Mistake #6. Creating personas in a marketing bubble
Your marketing team may be the driver behind creating your company’s new buyer personas, but that doesn’t mean they should go it alone.
The sales, customer service, and community engagement teams should be involved throughout the process. As the people who have the most exposure to your clients, they’ll be able to help you define who your ideal client is and determine which personas you should consider. They’re also your best resource for assistance in building a contact list for interviews.
It’s also helpful to talk with other customer-focused departments about their own expectations as to why people buy, what the buyer's journey is, and why they stay loyal to you. You can use this information as part of the profile you build — just make sure that your interview results confirm these assumptions.
Mistake #7. Overlooking the negative persona
For the same reason you profile your ideal customer — who you want to sell to — you’ll also want to create a negative persona, or someone who you’ll want to avoid as a future customer.
Build the negative persona after you’ve created your buyer personas and use it as the finishing touch to your persona suite.
This profile is created by identifying commonalities of problematic clients or prospects who didn’t close.

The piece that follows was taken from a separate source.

First-principles data

DFT (r2SCAN) gives HfMo2Ga2 in P4/mbm a 4p orbital population per Ga atom (occupied states) of 2.2 and a normalized first moment of the occupied Ga 4p projected density of states about EF of -3.51 eV. DFT (r2SCAN) predicts that Cr4As3P in Pmm2 has a 3d orbital population per Cr atom (occupied states) of 4.9, a normalized first moment of the occupied Cr 3d projected density of states about EF of -2.76 eV, a 4s orbital population per As atom (occupied states) of 1.6, a normalized first moment of the occupied As 4s projected density of states about EF of -11.67 eV, a 4p orbital population per As atom (occupied states) of 3.8 and a normalized first moment of the occupied As 4p projected density of states about EF of -3.74 eV. DFT (r2SCAN) gives HP-bismuth(III) oxide a 6s orbital population per Bi atom (occupied states) of 1.7, an occupied Bi 6s band centre relative to the VBM of -8.31 eV, a 6p orbital population per Bi atom (occupied states) of 1.4, an occupied Bi 6p band centre relative to the VBM of -3.45 eV, a 2p orbital population per O atom (occupied states) of 5.0 and an occupied O 2p band centre relative to the VBM of -2.39 eV. DFT (r2SCAN) predicts that La21Co8Sn7C12 in Fm-3m has a 5d orbital population per La atom (occupied states) of 2.0, a normalized first moment of the occupied La 5d projected density of states about EF of -2.07 eV, a 4f orbital population per La atom (occupied states) of 0.2, a normalized first moment of the occupied La 4f projected density of states about EF of -1.62 eV, a 3d orbital population per Co atom (occupied states) of 7.7 and a normalized first moment of the occupied Co 3d projected density of states about EF of -2.39 eV. DFT (r2SCAN) gives Pt4Cu3Ga2 in C2/m a 5d orbital population per Pt atom (occupied states) of 9.1, a normalized first moment of the occupied Pt 5d projected density of states about EF of -3.49 eV, a 3d orbital population per Cu atom (occupied states) of 9.7, a normalized first moment of the occupied Cu 3d projected density of states about EF of -2.67 eV, a 4s orbital population per Ga atom (occupied states) of 1.2 and a normalized first moment of the occupied Ga 4s projected density of states about EF of -7.68 eV. r2SCAN+U predicts that CuZnNiF6 in P42nm has a 3d orbital population per Cu atom (occupied states) of 9.1, an occupied Cu 3d band centre relative to the VBM of -3.16 eV, a 3d orbital population per Zn atom (occupied states) of 10, an occupied Zn 3d band centre relative to the VBM of -3.47 eV, a 3d orbital population per Ni atom (occupied states) of 8.1 and an occupied Ni 3d band centre relative to the VBM of -1.94 eV. DFT (r2SCAN) predicts that fluorite cadmium(II) fluoride has a 4d orbital population per Cd atom (occupied states) of 10, an occupied Cd 4d band centre relative to the VBM of -4.58 eV, a 2p orbital population per F atom (occupied states) of 5.8 and an occupied F 2p band centre relative to the VBM of -1.63 eV. DFT (r2SCAN) gives SrMg2Cu9 in P63/mmc a 3d orbital population per Cu atom (occupied states) of 9.8 and a normalized first moment of the occupied Cu 3d projected density of states about EF of -3.17 eV.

This time, you can skip the interview and talk with sales and customer service to find out what the common traits were of clients who, for example, took a long time to close, didn’t work well with your team, generated low revenue or high acquisition costs, etc.
By developing a full negative persona, your organization can better identify prospects who aren’t the right fit and can cut them loose, saving you both time and money.
Mistake #8. Not including all the information you have
There’s so much information you’ll be collecting, it’d be a shame not to use it all.
Actually, it’s a mistake.
You can take your personas to the next level by adding the marketing messages, elevator pitch, and value prop custom fit for each profile. And since you have them on hand from all your interviews, make sure to add in each persona’s objectives and challenges in their roles.
A great way to humanize your personas (because they are, after all, semi-fictional) is to insert actual quotes into the profiles. This not only brings the persona to life, but it can lend credibility and authenticity to the overall project.
Mistake #9. Letting your personas sit on the shelf
While you might have a persona that represents the geriatric community, you don’t want your suite of buyer personas to get old.
Revisit your personas every 6 to 12 months to keep them fresh. Just as your business adapts and changes, so do your customers. What they think, where they research, what apps they use, how they buy, and what they expect from you and your industry evolves as fast as the seasons change.
Think of your buyer personas as a working project that can document the changing beliefs and journeys of your prospects and customers. With every refresh of your personas, you can measure it against the messaging you provide and change your content and your strategy to give your customers what they want.